| Requirement |
Take the material below and output exactly the run of lines from the one containing "Formation energy (eV/atom): r2SCAN" down to the one containing "What is known of its stability?", with both included.

* * *

Computed properties of InAl3BN5 (R3m)

This crystal was modelled from InAl3BAs5 (R3m; itself made from AlAs by substitution) by replacing As by N.

How was it computed?
Our DFT code relaxed the cell in r2SCAN, with our DFT code's soft PAW datasets, plane waves to 500 eV, Gaussian smearing of 0.1 eV. That geometry also served for the hybrid HSE06 (our DFT code). A copy was also relaxed with PBEsol (our DFT code).

Computing times, on virtual CPUs of a shared AMD EPYC server
Method | k-points | One run
r2SCAN (our DFT code) | 9×9×9 | 70 s on 1 CPU
r2SCAN (VASP) | 9×9×9 | not given
PBEsol (our DFT code) | 9×9×9 | 36 s on 1 CPU
r2SCAN+SOC (our DFT code) | 9×9×9 | 1.7 min on 1 CPU
HSE12 (our DFT code) | 5×5×5 | 55 s on 1 CPU
HSE06 (our DFT code) | 9×9×9 | 48 s on 8 CPUs
One run is the wall time to compute the 10-atom cell from scratch, at fixed geometry with those k-points, plus any analysis of its bands, orbitals and charges, which differs between methods.

A machine-learned potential finds that this structure, once disturbed, distorts and gains at least 88 meV per atom.

Where are the atoms?
The crystal is trigonal (R3m). Its primitive cell in POSCAR format:
InAl3BN5
1.0
-1.5446 2.6753 0
1.5446 2.6753 0
1.5446 -0.8918 -12.7247
B Al N In
1 3 5 1
Direct
0.59 0.205 0.385
0.0122 0.9939 0.0182
0.8112 0.5944 0.2168
0.3833 0.8084 0.5749
0.7133 0.6433 0.07
0.5112 0.2444 0.2669
0.2849 0.8575 0.4274
0.0826 0.4587 0.6239
0.9159 0.042 0.8739
0.1953 0.4023 0.793

What does the calculation predict?
Band gap (eV): r2SCAN gives 1.63, HSE06 gives 2.42, PBEsol gives 1.23
Formation energy (eV/atom): r2SCAN gives −0.923, PBEsol gives −0.824
Volume per atom (Å³): r2SCAN gives 10.52, PBEsol gives 10.51
Harmonic-mean electron mass (m_e): r2SCAN gives 0.364, HSE06 gives 0.394, PBEsol gives 0.331
Harmonic-mean hole mass (m_e): r2SCAN gives 0.74, HSE06 gives 0.74, PBEsol gives 0.69

In r2SCAN the gap is direct; the valence edge is mainly N p.

What is known of its stability?
At 0 K, the machine-learned potential PET-OMat-S finds it unstable against strain.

* * *

| Output below |
Formation energy (eV/atom): r2SCAN gives −0.923, PBEsol gives −0.824
Volume per atom (Å³): r2SCAN gives 10.52, PBEsol gives 10.51
Harmonic-mean electron mass (m_e): r2SCAN gives 0.364, HSE06 gives 0.394, PBEsol gives 0.331
Harmonic-mean hole mass (m_e): r2SCAN gives 0.74, HSE06 gives 0.74, PBEsol gives 0.69

In r2SCAN the gap is direct; the valence edge is mainly N p.

What is known of its stability?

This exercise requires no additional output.